Top Ten "Reasons I Don't Like This Component"


Many of us have had the short term experience of demoing or acquiring a piece of gear that, when we installed it in our systems, we soon realized that it wasn’t going to work.

An example I recently cited was after home demoing a CJ 17LS preamp years ago. I couldn’t stand the banging sound of the volume relays while adjusting. The unit sounded fine enough musically but this particular feature was intolerable.

What other features or quirks of components have you had similar experiences with over the short term? I’m not talking about chronic upgraditis, which most of us are afllicted with, just short term experiences that make us say, "this does not work for me."

No need to list ten reasons, just one or two. I'll keep a tab on them and summarize later.
stevecham
In loudspeakers, it is those which provide a "looking down on the soundstage" perspective, and/or which put a vocalists mouth at waist height. I like to look up at the stage, and I want a vocalists mouth at least 5' off the floor. Point source loudspeakers often produce the former, line sources the latter. 
I don't particularly like the way my amplifier and CD remotes rattle if you shake them.

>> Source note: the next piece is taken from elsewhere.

Calculated results with some random noise added

At the approximate HSE06 level, Zr_In with a neighbouring V_In carrying total charge -2 in InP [F-43m] (zinc-blende) shows a hopping barrier for long-range diffusion (in all three dimensions) of 1.19 eV.
At the approximate r2SCAN level, La on interstitial sites, q = +3 in Si2N2O (orthorhombic) shows an activation energy for migration (along [0 0 1]) of 2.08 eV.
According to approximate r2SCAN, Zn substituting Rh and migrating via a Rh vacancy in Rh (fcc) has a kinetic barrier to long-range diffusion (in all three dimensions) of 1.5 eV.
According to approximate HSE06, vanadium migration by the interstitial mechanism in SiC [F-43m] (3C, charge +2, unpaired electrons: 3) (remark: If the spin changes on the way, to 1 unpaired electrons, the barrier in r2SCAN could be as low as 2.49 eV; If the spin changes on the way, to 1 unpaired electrons, the barrier in HSE06 could be as low as 2.58 eV) has a 3D migration energy barrier Em of 2.75 eV.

The buttons are steel bearings and the casings are also steel. Only four bearings on the amp unit (power, vol up, vol down, mute) but there's 24 bearings on the CD unit and it can make some noise if you shake it. 

viridian,

"...a quirk that dates back to their professional heritage."

I found a picture of Naim (Supernait, or something like that) on the Internet and it really looks that speaker cables would cross. However, I am curious why is that linked to the professional heritage. Is there any benefit to it?


Post removed 

viridian,

Thanks, it makes sense now. I completely forgot that it might have been "power amps professional heritage" and not the button-infested faceplate integrateds.